But they’ve gotten a financial boost from Western companies that have sought to offset their own greenhouse gas emissions by purchasing billions of dollars’ worth of carbon credits generated by Chinese wind power.

Some of these corporations, such as Microsoft, have purchased these credits as part of their own voluntary effort to combat climate change.

Most corporations, though, made these investments as part of a program set up under the 1997 Kyoto Protocol, which commits participating countries to reduce greenhouse gases. The United Nation certifies projects eligible for carbon credits.

China has been the biggest recipient of these dollars, with wind-power companies setting up special departments to court foreign investment.

By 2008, more than half of China’s wind-power projects found international buyers for carbon credits.

The projects are supposed to be wind farms that wouldn’t have been developed without the additional financial support.

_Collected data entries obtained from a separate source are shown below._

DFT results

## hexagonal KBC7 [P-6m2]
r²SCAN results
total magnetic moment per atom: 0.00 μB/atom

## monoclinic Li3Sb(BO3)2 [P21/c]
r2SCAN, of the electrons alone, at long wavelengths results
refractive index n: 1.927
refractive index anisotropy (Δn): 0.080

## tetragonal GaPO4 (gallium(III) phosphate) [I-4]
HSE06 results
cell volume per atom: 15.4 A^3/atom
experiment: GaPO4 (P3121): volume 12.74 Å³/atom (293 K, diffraction)

## trigonal Pd2PtTl3 [P-3m1]
r²SCAN results
E_form: -0.09 eV/atom

## trigonal Lu2BiCl2 [P-3m1]
r2SCAN+rVV10 results
solar absorptance αs (flat surface): 67 %
plasmonic quality factor −ε1/ε2 at 633 nm: 0.00
reflectance R at λ = 633 nm: 24 %

## Na2MgSi5O12 pyroxene
r²SCAN results
total magnetic moment per atom: 0.00 μB/atom

## Ba2RhH4 [I4/mmm]
r2SCAN+rVV10 results
E_form: -0.48 eV/atom

## monoclinic CsAg3Se2 [C2/m]
r2SCAN+rVV10 results
total magnetic moment per atom: 0.00 μB/atom

## NaLiZnO2 [C2/m]
r²SCAN results
conduction-band effective mass: 0.41 m_e

## monoclinic KGaCr2O8 [C2/m]
G0W0@r2SCAN (with r2SCAN's spin-orbit coupling added) results
minimum vertical band gap from one-shot GW with spin-orbit coupling: 4.74 eV
calculated energy difference between the lowest direct and fundamental quasiparticle gaps (G₀W₀ including spin–orbit coupling): 0.13 eV

## trigonal Ta2NbS6 [P-31m]
r2SCAN, from the Fermi surface results
direction-averaged plasma frequency: 4.44 eV

## orthorhombic In2Te2S [Imm2]
HSE06 results
calculated smallest direct gap: 1.93 eV
ρ: 4.97 g/cc
energy above the lowest-energy combination of other phases: 24 meV per atom

## trigonal AgScS2 [P3121]
r²SCAN results
E_form: -1.43 eV/atom

## Sn2SeBr2 [R-3m]
HSE06 results
calculated electronic band gap: 1.21 eV

## Sb4AsF15 [Ama2]
r²SCAN results
cell volume per atom: 16.6 A^3/atom

## ScIn(BO3)2 [R-3]
r²SCAN results
E_form: -2.78 eV/atom

## orthorhombic InSCl [Pmmn]
r2SCAN+rVV10 results
E_form: -1.07 eV/atom

## YAcO2Te [Cmcm]
HSE06 results
calculated smallest direct gap: 2.85 eV
ρ: 7.18 g/cc

## tetragonal LiZnAl2 [P4/mmm]
PBEsol with the coupling to phonons results
γ: 3.80 mJ/(mol K²)

## Cs3V5O14 [P31m]
r²SCAN results
cell volume per atom: 17.4 A^3/atom

## Ir3AgZn2Al2 [P4/mmm], no spin
r²SCAN results
ρ: 12.89 g/cc
cohesive energy per atom: 4.91 eV/atom
DOS at the Fermi level: 0.249 per eV per atom

## MgCrMoO4 [Imma]
r2SCAN+U results
E_form: -2.42 eV/atom

## orthorhombic LiSi2N3 [Cmc21]
evGW0 from r2SCAN results
Eg^dir (evGW₀): 8.09 eV

## Cu2Ni4Si3S9 [Imm2]
PBEsol results
cell volume per atom: 16.2 A^3/atom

In turn, the international investors get to keep spewing emissions from their own plants without paying any penalties.

Critics say many of the wind projects would have been built regardless of international investment, because China’s government ordered state-owned corporations to ramp up wind power.

The debate escalated in 2009 as the United Nations rejected carbon-credit certification for 10 Chinese wind projects.

U.N. reviewers were concerned that the Chinese government was manipulating the tariffs used to assess the profitability of wind projects so they could qualify for international money. The Chinese government, in an angry response, contested the decision.

The rejections exposed cracks at the core of how carbon credits are verified in developing economies, according to a study of the Chinese wind-power industry by Gang He and Richard Morse of Stanford University. In China, there was no real way to know when the system was being gamed to gain access to the foreign cash, the study found.

Proponents of carbon credits say there have been plenty of real emissions savings from the investments. The U.N., in a 2012 report, estimated that during the past decade the program “helped nations offset 1 billion tons of carbon emissions.”

“There is a basic trade-off, and you’re never going to get this perfect,” said Cameron Hepburn, a London-based environmental economist who has studied the carbon markets.

“You are going to reject some projects that are worthwhile, and accept some that aren’t. And, as a result it’s been very easy for people who want to bring down the market — and stop putting a price on carbon — to focus on those.”

Since 2013, the European Union no longer allows investments in Chinese energy projects to count as carbon offsets. Global investments in China’s wind industry have dramatically declined since then.

Still, China’s wind industry continues to boom.

And some international companies continue to invest on a voluntary basis in carbon credits in China. Microsoft last year purchased 125,000 megawatts of power in a wind project in Inner Mongolia as part of the corporation’s effort to offset its own carbon emissions.

Those carbon credits were independently verified as a “gold standard,” and the money for the investment was raised by an internal “carbon fee” that Microsoft assesses on its operations.

“We look for projects which may not have happened without … the purchase of carbon credits,” wrote Robert Bernard, Microsoft’s chief environmental strategist, in a September 2013 blog post.

By the time of the Microsoft investment, the 50-megawatt project already was well established. It was developed by Longyuan, a China Guodian
subsidiary, and began operating in December 2008.

Microsoft purchased wind-power credits produced during the project’s first two years of operations and didn’t sell until 2013, according to Jonathan Shopley, managing director of The Carbon Neutral Co., the London-based firm that brokered the deal.

Shopley said the ability to sell these credits helped the project developer gain initial financing that otherwise would have been unavailable.